All TorchLogix layers follow standard PyTorch nn.Module conventions, making them compatible with existing PyTorch workflows. However, logic layers are not drop-in replacements for standard layers like nn.Linear or nn.Conv2d - they have fundamentally different computational properties and require significantly more neurons (or kernels) to achieve comparable expressiveness.

import torch.nn as nn
from torchlogix.layers import LogicDense

# Standard PyTorch: 256 neurons
linear = nn.Linear(784, 256)

# TorchLogix: Need 1000+ neurons for similar capacity
logic = LogicDense(784, 4096)  # More neurons required!

Standard PyTorch Conventions

Despite different computational characteristics, TorchLogix layers follow all standard PyTorch patterns:

  • Inherit from nn.Module: All layers are proper PyTorch modules

  • Learnable parameters: Registered via nn.Parameter for automatic gradient computation

  • Training/eval modes: .train() and .eval() control behavior

  • Device management: Standard .to(device) and .cuda() work as expected

  • Composition: Use with nn.Sequential, custom forward() methods, etc.

  • State dict: Save and load with state_dict() and load_state_dict()

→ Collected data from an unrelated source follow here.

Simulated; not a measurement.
{"formula": "SrIrSiO6", "space_group": "P312", "property": "Mössbauer parameters", "of": {"nucleus": "193Ir"}, "method": {"name": "r²SCAN", "program": "our DFT code", "known_error": "In our tests its isomer shifts missed 7 measured ones by 0.12 mm/s on average, of a range of 2.5, but none was in an alloy."}, "notes": ["The parameters are for atoms at rest. They are calculated with harder PAW data than usual. Velocities are for the γ ray of 73 keV. The splitting has the sign of eQVzz, for the ground level's tabulated quadrupole moment Q of +751 mb (Stone, IAEA, INDC(NDS)-0833, 2021).", "The hyperfine field rests on the calculated magnetic order, leaves out its orbital and dipolar parts, which can be as large, and isn't given as a value. It has hardly been tested at this nucleus, and may be several times off.", "The isomer shift is against Ir metal, from the density at the nucleus by a straight line that is fitted to the measured shifts of 7 sites. So few sites make the known error itself unsure, and five of them are complex ions, which we calculated in salts of our own choice. We have compared this nucleus's splitting with measurement in only one oxide, where they agreed.", "Spin–orbit coupling is left out, which can move the gradients at and beside Ir. In our tests it moved some heavy elements' by next to nothing, and Bi's in Bi₂Se₃ by over half.", "The gradients are those of the magnetic state, whose order, uneven filling of the orbitals or slight distortion can give a site a gradient or an asymmetry that the structure's symmetry forbids.", "In our repeats, our DFT code's and VASP's largest splittings of this nucleus differed by over a quarter in 8 of 34 crystals.", "The gradient at Ir depends on how its open d shell is filled, which spin–orbit coupling, left out here, can change. In our tests on four salts of Fe with nearly degenerate d orbitals, the splittings were mostly 1.6 to 3 times too large.", "The remaining notes are on the crystal's structure and ground state.", "The magnetic orders were compared without spin–orbit coupling, which is strong on Ir, and can change which is lowest.", "r²SCAN can choose the wrong magnetic order, or give one to a crystal that really has none."], "caution": "The crystal's structure or ground state is in some doubt; see the notes after the results.", "structure": {"cell": {"a": 4.951, "c": 5.405}, "sites": [["Sr", "1a", 0, 0, 0], ["Ir", "1d", "1/3", "2/3", 0.5], ["Si", "1f", "2/3", "1/3", 0.5], ["O", "6l", 0.386, 0.0212, 0.3124]], "relaxed_in": "r²SCAN", "starting_structure": "a calculated one from the Alexandria database"}, "values": {"sites": {"Ir": {"isomer_shift_mm_per_s": 0.77, "contact_hyperfine_field_T": null}}}, "ground_state": {"method": "r²SCAN", "program": "our DFT code", "energy_above_hull_meV_per_atom": 76, "magnetic_order": "antiferromagnetic"}, "notes_on_the_results": {"notes": ["At Ir the calculation gives a contact hyperfine field of size 89.7 T.", "By Löwdin's projections, Ir's d orbitals hold 6.57 electrons, and dxy + dx²−y² − (dxz + dyz)/2 − dz² is −0.05, with z along the axis of Vzz. These counts move charge from anions to cations, so they compare only between sites with like neighbours, and to about 0.03 electron. A positive imbalance makes Vzz more positive, but uneven p orbitals, which aren't counted, often outweigh it.", "The remaining notes are on the crystal's structure and ground state.", "Without a U, the gap in r²SCAN of a compound with moments on an open d shell can be several times too narrow."]}, "run_times": {"this_property": ["Our DFT code, r²SCAN single point with electric field gradients (18 atoms, 168 k-points, spin-polarised, 800 eV cutoff): 51 s on 16 vCPUs (AMD EPYC).", "Our DFT code, r²SCAN single point (18 atoms, 168 k-points, spin-polarised): 24 s on 16 vCPUs (AMD EPYC).", "Together these used 20 vCPU-minutes."]}}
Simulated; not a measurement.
{"formula": "TlTi2Cl8", "space_group": "P-1", "property": "band gap", "method": {"name": "HSE06, without phonons or spin–orbit coupling", "program": "dft", "known_error": "In our tests on 44 magnetic insulators of 3d metals, HSE06 missed the measured gap, mostly an edge of absorption, by 0.7 eV on average, and was usually too wide."}, "notes": ["The least direct gap is taken within one spin.", "Spin–orbit coupling, which is left out, may narrow or close this gap.", "In our tests on 202 insulators with thallium, it took 0.15 eV off the gap in the median, and up to 1.0.", "HSE06 can hold up moments and open a false gap in a compound that is really a metal, as many with one d electron or a mixed valence are.", "HSE06 with spin–orbit coupling isn't set up here for magnets.", "Coordinates of k are in the reciprocal axes of the conventional cell.", "The remaining notes are on the crystal's structure and ground state.", "r²SCAN+U+rVV10 can choose the wrong magnetic order, or give one to a crystal that really has none.", "A U can give moments to a compound with one d electron that really has none, as it does the metal SrVO₃, and VO₂, whose ions really pair.", "With a U, an order of the d orbitals can distort a crystal far more than it really does."], "caution": "Some of these results are doubtful; see the notes after them.", "structure": {"cell": {"a": 6.307, "b": 6.366, "c": 8.771, "alpha": 90.06, "beta": 91.12, "gamma": 118.96}, "sites": [["Tl", "1a", 0, 0, 0], ["Ti", "2i", 0.3362, 0.6702, 0.2584], ["Cl", "2i", 0.002, 0.6785, 0.3235], ["Cl", "2i", 0.3151, 0.3225, 0.3208], ["Cl", "2i", 0.324, 0.003, 0.6736], ["Cl", "2i", 0.3351, 0.6735, 0.0023]], "relaxed_in": "r²SCAN+U+rVV10 (U = 1.4 eV on Ti)", "starting_structure": "a calculated one from the Alexandria database"}, "values": {"band_gap_eV": 0.23, "gap_type": "indirect", "valence_top_at": "zone-boundary point k = (0.5, −0.5, 0)", "conduction_bottom_at": "zone-boundary point k = (0.5, 0, 0)", "least_direct_gap_eV": 0.27, "least_direct_gap_at": "zone-boundary point k = (0.5, −0.5, 0)", "band_gap_with_spin_orbit_eV": null, "sizes_of_the_largest_moments_within_atomic_spheres_μB": {"Ti": 0.73}}, "ground_state": {"method": "r²SCAN+U+rVV10", "program": "dft", "energy_above_hull_meV_per_atom": 132, "band_gap_eV": 0.0, "band_gap_with_spin_orbit_eV": 0.0, "magnetic_order": "ferromagnetic"}, "notes_on_the_results": {"notes": ["Both edges belong to the majority spin.", "HSE06's state is the lower of two that were found with the d or f orbitals filled differently, by 3 meV per atom.", "The remaining notes are on the crystal's structure and ground state.", "The crystal's relaxation began in space group P-3m1 with 11 atoms in the primitive cell, and didn't keep that symmetry.", "The ground state's Fermi level lies about 0.1 eV above a gap of about 2.8 eV, with 1 electron between them for every 11 atoms, and less than 0.1 eV below a gap of about 0.7 eV, with 1 hole between them for every 11 atoms.", "The crystal comes out as a metal with its U, which suits insulators: a U favours moments, and an order of charges or orbitals that would open a gap can be missed."]}, "run_times": {"this_property": ["HSE06 single point with band energies, 3 runs (11 atoms, 75 k-points, spin-polarised): from 88 s (bands at 7 k-points) to 1.9 min (bands at 14 k-points) on 32 vCPUs (Intel Xeon), summing to 5.0 min.", "PBEsol+U single point, 2 runs (11 atoms, 12 k-points, spin-polarised): 12 to 15 s each on 4 vCPUs (Intel Xeon).", "PBEsol+U search for the lowest filling of the orbitals (11 atoms, 12 k-points, spin-polarised, light settings): 2.7 min on 4 vCPUs (Intel Xeon).", "Together these used 2.9 vCPU-hours."]}}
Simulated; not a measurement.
{"formula": "Cu4TiS4", "space_group": "I-42m", "property": "vacancy", "of": {"defect": "Cu vacancy", "site": ["Cu", "4e", 0, 0, 0.2585], "charge": 0}, "method": {"name": "r²SCAN supercell, relaxed in a fixed cell", "program": "dft", "known_error": "In 25 pure metals the vacancy's energy was 0.3 eV from the measured one on average and up to 1.1 eV off, and five vacancies other than O's in compounds with a gap were 0.2 to 1.1 eV too low; no alloy or metallic compound was checked, and of magnetic compounds only two oxides, whose O vacancies were 0.3 and 0.9 eV too high."}, "notes": ["It is in a supercell of 72 atoms that repeats every 10.8 Å.", "In the compound the chemical potential of Cu is at most its element's, and wherever it is lower, the vacancy costs less by as much.", "This functional tends to spread holes that may really be localised, with a distortion and a deep level, and no starting structure was made to localise a single one.", "Only the neutral defect was calculated, though in a crystal with a gap a charged one may cost less.", "An element's sites are numbered in the order in which the structure lists them.", "The remaining notes are on the crystal's structure and ground state.", "r²SCAN puts Cu's and Ag's filled d levels too high, so such a compound's gap is typically 0.6 to 1.1 eV too narrow, and can close."], "structure": {"cell": {"a": 5.414, "c": 10.552}, "sites": [["Cu", "4c", 0, 0.5, 0], ["Cu", "4e", 0, 0, 0.2585], ["Ti", "2a", 0, 0, 0], ["S", "8i", 0.2442, 0.2442, 0.1253]], "relaxed_in": "r²SCAN", "starting_structure": "a calculated one from the Materials Project"}, "values": {"formation_energy_with_its_atom_put_in_its_element_eV": 0.68, "the_same_with_no_atom_moved_eV": 0.8, "element_as": "fcc Cu (space group Fm-3m)", "change_of_net_moment_muB": null}, "ground_state": {"method": "r²SCAN", "program": "dft", "energy_above_hull_meV_per_atom": 0, "magnetic_order": "none"}, "notes_on_the_results": {"notes": ["Of the sites that DFT relaxed, the cheapest is Cu2.", "Relaxing moves the nearest atoms: 4 S by 0.08 Å outwards on average; 1 Ti by 0.12 Å inwards.", "It has no moment in this cell, where both spins share an odd number of electrons equally, though a lone vacancy would have at least one unpaired. The crystal's gap in r²SCAN is 1.60 eV, and the vacancy leaves 1.0 holes in the valence band or near it.", "A learned potential (PET-OMat) gave DFT its first guesses, and found no other low minimum by pushing the atoms around this vacancy. Also relaxed: Cu1, 0.26 eV higher (its largest move is Ti's 0.10 Å)."]}, "run_times": {"this_property": ["The learned potential PET-OMat, relaxations of a supercell with a vacancy (71 atoms, 2 defect positions): 41 s on 16 vCPUs (AMD EPYC).", "r²SCAN relaxation in a fixed cell, 3 runs (9 k-points): from 34 s (71 atoms, 4 steps) to 42 s (72 atoms, 5 steps) on 16 vCPUs (AMD EPYC), summing to 1.9 min.", "r²SCAN single point, 7 runs (71 atoms): from 24 s (9 k-points) to 72 s (9 k-points, spin-polarised) on 16 vCPUs (AMD EPYC), summing to 5.5 min.", "r²SCAN single point, 2 runs (9 atoms): 6 s (72 k-points) and 7 s (128 k-points) on 4 vCPUs (AMD EPYC).", "Together these used 2.1 vCPU-hours.", "Its runs, timed or not, include those on the perfect crystal, but not any shared ones behind its element's energy."]}}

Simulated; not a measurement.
{"formula": "CaV3O8", "space_group": "C2/m", "property": "a calculation that gave no result", "of": {"calculation": "a core-hole calculation", "settings": {"element": "V", "functional": "hse06"}}, "method": {"name": "a core-hole calculation in HSE06, for the crystal as relaxed in r²SCAN+U (U = 1 eV on V)", "program": "dft"}, "notes": ["The remaining notes are on the crystal's structure and ground state.", "r²SCAN+U can choose the wrong magnetic order, or give one to a crystal that really has none.", "A U can give moments to a compound with one d electron that really has none, as it does the metal SrVO₃, and VO₂, whose ions really pair."], "caution": "The crystal's structure or ground state is in some doubt; see the notes after the results.", "structure": {"cell": {"a": 8.387, "b": 5.614, "c": 6.78, "beta": 90.91}, "sites": [["Ca", "2a", 0, 0, 0], ["V", "2c", 0, 0, 0.5], ["V", "4i", 0.3629, 0, 0.726], ["O", "4i", 0.2172, 0, 0.5434], ["O", "4i", 0.2794, 0, 0.9427], ["O", "8j", 0.0237, 0.2402, 0.2903]], "relaxed_in": "r²SCAN+U (U = 1 eV on V)", "starting_structure": "a calculated one from the Open Quantum Materials Database"}, "ground_state": {"method": "r²SCAN+U", "program": "dft", "energy_above_hull_meV_per_atom": 16, "magnetic_order": "ferromagnetic", "kind_of_order_is_decided_in_this_method": false}, "notes_on_the_results": {"notes": ["The DFT code gave no binding energy, since with the hole the supercell's moments or occupations changed by more than it allows for a hole.", "The remaining notes are on the crystal's structure and ground state.", "Learned potentials relaxed some other structures of this formula and put them higher, and DFT didn't calculate them, so one may still be lower.", "The magnetic order is undecided, since the lowest states are too close to rank with confidence.", "The gap depends on the order: in r²SCAN+U and on the same k-points, another state, with opposed spins and no net moment, has a gap that is 0.19 eV wider."]}, "run_times": {"this_calculation": ["HSE06 single point (12 atoms, 48 k-points, spin-polarised): 72 s on 16 vCPUs (AMD EPYC).", "PBEsol+U DFPT permittivity and Born charges with their ground state (12 atoms, 245 k-points, 384-point k-mesh for the field's response in a reduced basis, spin-polarised): 2.8 min on 16 vCPUs (AMD EPYC).", "pydefect, image-charge correction: 2 s on 4 vCPUs (Intel Xeon).", "HSE06 ΔSCF core-level binding energy from a ground state and a core-hole run, with its final state rejected (48 atoms, 12 k-points, spin-polarised): 51 min on 16 vCPUs (AMD EPYC).", "Together these used 15 vCPU-hours."]}}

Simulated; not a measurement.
{"formula": "Ba6Pt3Bi", "space_group": "P2_1/m", "property": "plasma frequency and Fermi velocity", "method": {"name": "r²SCAN", "program": "The DFT code and BoltzTraP2 26.3.1", "known_error": "In our tests on 28 metals, its plasma frequencies missed the measured ones by 13% in the median and were mostly too high, most of all in the magnets Fe and FeSn, at 1.7 and 2.6 times the measured."}, "notes": ["BoltzTraP2 interpolated the bands from 576 irreducible k-points. The sums over the Fermi surface are at 300 K, without spin–orbit coupling. The plasma frequency is Drude's, unscreened. All electrons are taken to have one mean free path λ, which isn't calculated. Correlations that make electrons heavier are left out."], "structure": {"cell": {"a": 12.916, "b": 4.762, "c": 13.345, "beta": 108.14}, "sites": [["Ba", "2e", 0.0319, 0.25, 0.3944], ["Ba", "2e", 0.1044, 0.25, 0.9424], ["Ba", "2e", 0.3691, 0.25, 0.5384], ["Ba", "2e", 0.5782, 0.25, 0.9117], ["Ba", "2e", 0.7109, 0.25, 0.241], ["Ba", "2e", 0.7822, 0.25, 0.7371], ["Pt", "2e", 0.048, 0.25, 0.164], ["Pt", "2e", 0.3407, 0.25, 0.9152], ["Pt", "2e", 0.8166, 0.25, 0.5018], ["Bi", "2e", 0.4468, 0.25, 0.2991]], "relaxed_in": "r²SCAN", "starting_structure": "a calculated one from the Alexandria database"}, "values": {"plasma_frequency_eV": 1.4, "rms_fermi_velocity_1e5_m_per_s": 2.47, "resistivity_times_mean_free_path_1e-16_ohm_m2": 66.1, "lowest_plasma_frequency_eV": 1.14, "highest_plasma_frequency_eV": 1.7, "resistivity_times_mean_free_path_along_best_axis_1e-16_ohm_m2": 45.8, "resistivity_times_mean_free_path_along_worst_axis_1e-16_ohm_m2": 98.1}, "ground_state": {"method": "r²SCAN", "program": "dft", "energy_above_hull_meV_per_atom": 37, "magnetic_order": "none"}, "notes_on_the_results": {"notes": ["The plasma frequency is 1.70 eV along b, 1.31 at 2° from a and 1.14 at 2° from the normal to the ab plane, with a root mean square of 1.40. On their own k-mesh, these sums have 0.48 states per eV and atom at the Fermi level.", "The resistivity times λ is 45.8 × 10⁻¹⁶ Ω m² along b, 74.9 at 7° from a and 98.1 at 7° from the normal to the ab plane, with a harmonic mean of 66.1."]}, "run_times": {"this_property": ["r²SCAN single point with band energies, 7 runs (20 atoms, 60 k-points): from 16 s (bands at 30 k-points) to 3.0 min (bands at 576 k-points) on 16 vCPUs, summing to 10 min.", "BoltzTraP2, band interpolation and Boltzmann transport, 4 runs (20 atoms, 7 bands): from 2 s (30 irreducible k-points) to 3 s (576 irreducible k-points) on 4 vCPUs (AMD EPYC), summing to 9 s.", "Together these used 2.7 vCPU-hours."]}}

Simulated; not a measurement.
{"formula": "Cu2GaSe3", "space_group": "Cc", "property": "electric field gradients and quadrupole couplings", "method": {"name": "r²SCAN", "program": "dft", "known_error": "In our tests on 74 crystals, 83 quadrupole couplings of various elements lay typically 10% from the measured ones, and within 25% four times in five, though small ones can be far off."}, "notes": ["The gradients are for atoms at rest. Vzz is the tensor's principal value of largest size. A coupling is the size of eQVzz/h, for the isotope's tabulated quadrupole moment Q (Stone, IAEA, INDC(NDS)-0833, 2021). A site's number counts its element's sites in the structure's order."], "caution": "Some of these results are doubtful; see the notes after them.", "values": {"sites": {"Cu1": {"Vzz_1e21_V_per_m2": -0.89, "asymmetry": 0.43, "Vzz_axis": "towards a neighbouring Se", "isotope": "63Cu", "quadrupole_coupling_size_MHz": 4.76, "highest_NQR_line_MHz": 2.45}, "Cu2": {"Vzz_1e21_V_per_m2": 0.93, "asymmetry": 0.55, "Vzz_axis": "at 15° to its shortest bond (to Se)", "isotope": "63Cu", "quadrupole_coupling_size_MHz": 4.96, "highest_NQR_line_MHz": 2.6}, "Ga": {"Vzz_1e21_V_per_m2": -2.41, "asymmetry": 0.85, "isotope": "69Ga", "quadrupole_coupling_size_MHz": 9.95, "highest_NQR_line_MHz": 5.54}, "Se1": {"Vzz_1e21_V_per_m2": -14.1, "asymmetry": 0.72}, "Se2": {"Vzz_1e21_V_per_m2": 12.7, "asymmetry": 0.18}, "Se3": {"Vzz_1e21_V_per_m2": 12.9, "asymmetry": 0.25}}}, "structure": {"cell": {"a": 6.812, "b": 11.785, "c": 6.746, "beta": 109.51}, "sites": [["Cu", "4a", 0, 0.0832, 0], ["Cu", "4a", 0.0103, 0.2496, 0.5022], ["Ga", "4a", 0.015, 0.4138, 0.0114], ["Se", "4a", 0.3779, 0.0847, 0.1259], ["Se", "4a", 0.3806, 0.2529, 0.6288], ["Se", "4a", 0.3891, 0.4159, 0.1278]], "relaxed_in": "r²SCAN", "starting_structure": "a calculated one from the Open Quantum Materials Database"}, "ground_state": {"method": "r²SCAN", "program": "dft", "energy_above_hull_meV_per_atom": 0, "magnetic_order": "none"}, "notes_on_the_results": {"notes": ["At Cu1, a coarser mesh of k-points changes the gradient by 6%.", "At Cu2, a coarser mesh of k-points changes the gradient by 9%.", "By Löwdin's projections, Cu1's d orbitals hold 9.71 electrons, and dxy + dx²−y² − (dxz + dyz)/2 − dz² is −0.05, with z along the axis of Vzz; Cu2's d orbitals hold 9.71 electrons, and dxy + dx²−y² − (dxz + dyz)/2 − dz² is +0.03, with z along the axis of Vzz. These counts move charge from anions to cations, so they compare only between sites with like neighbours, and to about 0.03 electron. A positive imbalance makes Vzz more positive, but uneven p orbitals, which aren't counted, often outweigh it.", "At Ga, Se1, Se2 and Se3, a coarser mesh of k-points may change the gradient by up to a quarter, or by 0.04 × 10²¹ V/m² where it is small.", "Where the asymmetry is near 1, Vzz's sign and axis say little."]}, "run_times": {"this_property": ["r²SCAN single point with electric field gradients, 2 runs (12 atoms): 23 s (360 k-points) and 44 s (720 k-points) on 16 vCPUs (AMD EPYC).", "r²SCAN single point (12 atoms, 360 k-points): 33 s on 16 vCPUs (AMD EPYC).", "Together these used 27 vCPU-minutes."]}}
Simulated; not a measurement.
{"formula": "RbMgCl3", "space_group": "P6_3/mmc", "property": "orbital make-up of the electronic states", "method": {"name": "r²SCAN+rVV10, with Löwdin's projections of the states", "program": "our DFT code", "known_error": "In our tests on 61 crystals, our DFT code and VASP agreed within 0.05 eV on a centre and 1 point on a share nine times in ten, but another choice of orbitals often changes a share by 10 to 60% of itself, and typically moves a centre by 0.1 eV, or by 0.3 for an early metal's d and 0.7 for a metal's p."}, "notes": ["Our DFT code projects the states on free atoms' orbitals, made orthogonal by Löwdin's method, and our own script averages over energy, so counts and shares are approximate.", "A shell's centre is the mean energy of the middle 80% of its filled states, over all its element's atoms, and its marks are the means around their 10% and 90% points. Its count includes its share of the bonds, so a formally empty shell has one too.", "Energies are from the valence-band top, and states are counted down to −17 eV. A shell may have gaps between its marks, so its centre is a mean and needn't be a level. Weight in a distant band can pull a mark far out, and the centre too.", "The shares of the highest filled and the lowest empty state are means over any states that are degenerate with them. Those within 0.3 eV can differ, since a flatter band nearby can outweigh that state.", "These states are calculated without spin–orbit coupling, which would split Rb 4p.", "The remaining notes are on the crystal's structure and ground state.", "The gap of a halide in r²SCAN+rVV10 is typically 25 to 35% too narrow, by our tests."], "caution": "Some of these results are doubtful; see the notes after them.", "values": {"filled_shells": {"Rb 4p": {"electrons_per_atom": 6.0, "centre_eV": -8.62, "lower_mark_eV": -8.7, "upper_mark_eV": -8.5}, "Cl 3p": {"electrons_per_atom": 5.8, "centre_eV": -1.42, "lower_mark_eV": -2.9, "upper_mark_eV": -0.4}}, "shares_within_0.3_eV_of_the_valence_band_top_percent": {"Cl 3p": 99, "the rest": 1}, "shares_within_0.3_eV_of_the_conduction_band_bottom_percent": {"Cl 3p": 4, "the rest": 96}, "shares_of_the_highest_filled_state_percent": {"Cl 3p": 100}, "shares_of_the_lowest_empty_state_percent": {"Cl 3p": 2, "the rest": 98}}, "structure": {"cell": {"a": 7.036, "c": 11.773}, "sites": [["Rb", "2a", 0, 0, 0], ["Rb", "2c", "1/3", "2/3", 0.25], ["Mg", "4f", "1/3", "2/3", 0.6184], ["Cl", "6g", 0.5, 0, 0], ["Cl", "6h", 0.8274, 0.6548, 0.25]], "relaxed_in": "r²SCAN+rVV10", "starting_structure": "a calculated one from the Materials Project"}, "ground_state": {"method": "r²SCAN+rVV10", "program": "our DFT code", "energy_above_hull_meV_per_atom": 0, "magnetic_order": "none"}, "notes_on_the_results": {"notes": ["The highest energy at which Rb 4p holds most of the states is −8.46 eV, and the next band begins 4.25 eV above that.", "The rest of the states lies in shells that aren't named, such as most elements' outer s, or in no orbital, as between the atoms. At the conduction-band bottom it is so large that the named shells are a poor description. Most metals' empty p shells aren't projected on, so their neighbours' counts and shares take in part of that weight."]}, "run_times": {"this_property": ["Our DFT code, r²SCAN+rVV10 single point with density of states (20 atoms, 48 k-points, 405-point k-mesh for the density of states): 21 s on 16 vCPUs (AMD EPYC)."]}}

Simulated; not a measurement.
{"formula": "ThTl", "space_group": "Pbcm", "property": "plasma frequency and Fermi velocity", "method": {"name": "r²SCAN", "program": "The DFT code and BoltzTraP2 26.3.1", "known_error": "In our tests on 28 metals, its plasma frequencies missed the measured ones by 13% in the median and were mostly too high, most of all in the magnets Fe and FeSn, at 1.7 and 2.6 times the measured."}, "notes": ["BoltzTraP2 interpolated the bands from 910 irreducible k-points. The sums over the Fermi surface are at 300 K, without spin–orbit coupling. The plasma frequency is Drude's, unscreened. All electrons are taken to have one mean free path λ, which isn't calculated. Correlations that make electrons heavier are left out."], "caution": "The crystal's structure or ground state is in some doubt; see the notes after the results.", "structure": {"cell": {"a": 10.896, "b": 10.002, "c": 6.582}, "sites": [["Th", "4c", 0.1093, 0.25, 0], ["Th", "4d", 0.1879, 0.6288, 0.25], ["Th", "4d", 0.3868, 0.0345, 0.25], ["Tl", "4c", 0.5759, 0.25, 0], ["Tl", "4d", 0.0958, 0.9468, 0.25], ["Tl", "4d", 0.3522, 0.3701, 0.25]], "relaxed_in": "r²SCAN", "starting_structure": "a measured one from the Crystallography Open Database"}, "values": {"plasma_frequency_eV": 1.84, "rms_fermi_velocity_1e5_m_per_s": 2.17, "resistivity_times_mean_free_path_1e-16_ohm_m2": 34.2, "lowest_plasma_frequency_eV": 1.24, "highest_plasma_frequency_eV": 2.35, "resistivity_times_mean_free_path_along_best_axis_1e-16_ohm_m2": 21.7, "resistivity_times_mean_free_path_along_worst_axis_1e-16_ohm_m2": 72.6}, "ground_state": {"method": "r²SCAN", "program": "dft", "energy_above_hull_meV_per_atom": 0, "magnetic_order": "none"}, "notes_on_the_results": {"notes": ["The plasma frequency is 2.35 eV along c, 1.76 along b and 1.24 along a, with a root mean square of 1.84. On their own k-mesh, these sums have 0.82 states per eV and atom at the Fermi level.", "The resistivity times λ is 21.7 × 10⁻¹⁶ Ω m² along c, 36.1 along b and 72.6 along a, with a harmonic mean of 34.2.", "The remaining notes are on the crystal's structure and ground state.", "Learned potentials relaxed some other structures of this formula and put them higher, and DFT didn't calculate them, so one may still be lower."]}, "run_times": {"this_property": ["r²SCAN single point with band energies, 9 runs (24 atoms, 60 k-points): from 61 s (bands at 30 k-points) to 7.2 min (bands at 910 k-points) on 16 vCPUs, summing to 27 min.", "BoltzTraP2, band interpolation and Boltzmann transport, 5 runs (24 atoms): from 2 s (12 bands, 30 irreducible k-points) to 7 s (14 bands, 910 irreducible k-points) on 4 vCPUs (Intel Xeon), summing to 18 s.", "Together these used 7.2 vCPU-hours."]}}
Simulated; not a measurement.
{"formula": "Ca2PdZn2", "space_group": "C2/c", "property": "electric field gradients and quadrupole couplings", "method": {"name": "r²SCAN", "program": "our DFT code", "known_error": "In our tests on 74 crystals, 83 quadrupole couplings of various elements lay typically 10% from the measured ones, and within 25% four times in five, though small ones can be far off."}, "notes": ["The gradients are for atoms at rest. Vzz is the tensor's principal value of largest size. A coupling is the size of eQVzz/h, for the isotope's tabulated quadrupole moment Q (Stone, IAEA, INDC(NDS)-0833, 2021).", "The gradient at Pd is what is left of large parts that cancel. In our repeats of gradients over 0.3 × 10²¹ V/m² that passed our other checks, our DFT code's and VASP's sizes differed by over a quarter at 3 of 36 sites of Pd and 12 of 55 of Pt."], "caution": "Some of these results are doubtful; see the notes after them.", "values": {"sites": {"Ca": {"Vzz_1e21_V_per_m2": -0.37, "asymmetry": 0.59, "isotope": "43Ca", "quadrupole_coupling_size_MHz": 0.369, "highest_NQR_line_MHz": 0.076}, "Pd": {"Vzz_1e21_V_per_m2": 1.36, "asymmetry": 0.48, "isotope": "105Pd", "quadrupole_coupling_size_MHz": 21.6, "highest_NQR_line_MHz": 6.23}, "Zn": {"Vzz_1e21_V_per_m2": 5.4, "asymmetry": 0.44, "Vzz_axis": "at 87° to its shortest bond (to Pd)", "isotope": "67Zn", "quadrupole_coupling_size_MHz": 15.9, "highest_NQR_line_MHz": 4.62}}}, "structure": {"cell": {"a": 9.861, "b": 5.776, "c": 7.936, "beta": 102.88}, "sites": [["Ca", "8f", 0.1521, 0.1156, 0.154], ["Pd", "4e", 0, 0.6422, 0.25], ["Zn", "8f", 0.123, 0.3795, 0.498]], "relaxed_in": "r²SCAN", "starting_structure": "a calculated one from the Alexandria database"}, "ground_state": {"method": "r²SCAN", "program": "our DFT code", "energy_above_hull_meV_per_atom": 44, "magnetic_order": "none"}, "notes_on_the_results": {"notes": ["At Ca and Pd, a coarser mesh of k-points may change the gradient by up to a quarter, or by 0.04 × 10²¹ V/m² where it is small.", "The remaining notes are on the crystal's structure and ground state.", "Another structure of this formula, one from Alexandria in space group Immm, lies 21 meV per atom below the crystal."]}, "run_times": {"this_property": ["Our DFT code, r²SCAN single point with electric field gradients, 2 runs (10 atoms): 22 s (847 k-points) and 31 s (1,920 k-points) on 16 vCPUs (AMD EPYC)."]}}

This means you can use TorchLogix with standard PyTorch optimizers, learning rate schedulers, data loaders, and training loops - just be mindful that logic networks need different architectural scales (and typically much higher learning rates).


Separation of Concerns

Each logic layer is composed of two independent, swappable components:

┌─────────────────────────────────────────┐
│          Logic Layer (nn.Module)        │
│                                         │
│  ┌─────────────┐  ┌──────────────────┐  │
│  │ Connections │  │ Parametrization  │  │
│  │             │  │                  │  │
│  │ Which       │  │ - How Boolean    │  │
│  │ inputs      │  │   functions are  │  │
│  │ connect?    │  │   represented?   │  │
│  │             │  │ - Forward        │  │
│  │             │  │   sampling mode  │  │
│  └─────────────┘  └──────────────────┘  │
└─────────────────────────────────────────┘

This modular design allows you to mix and match different strategies for each component.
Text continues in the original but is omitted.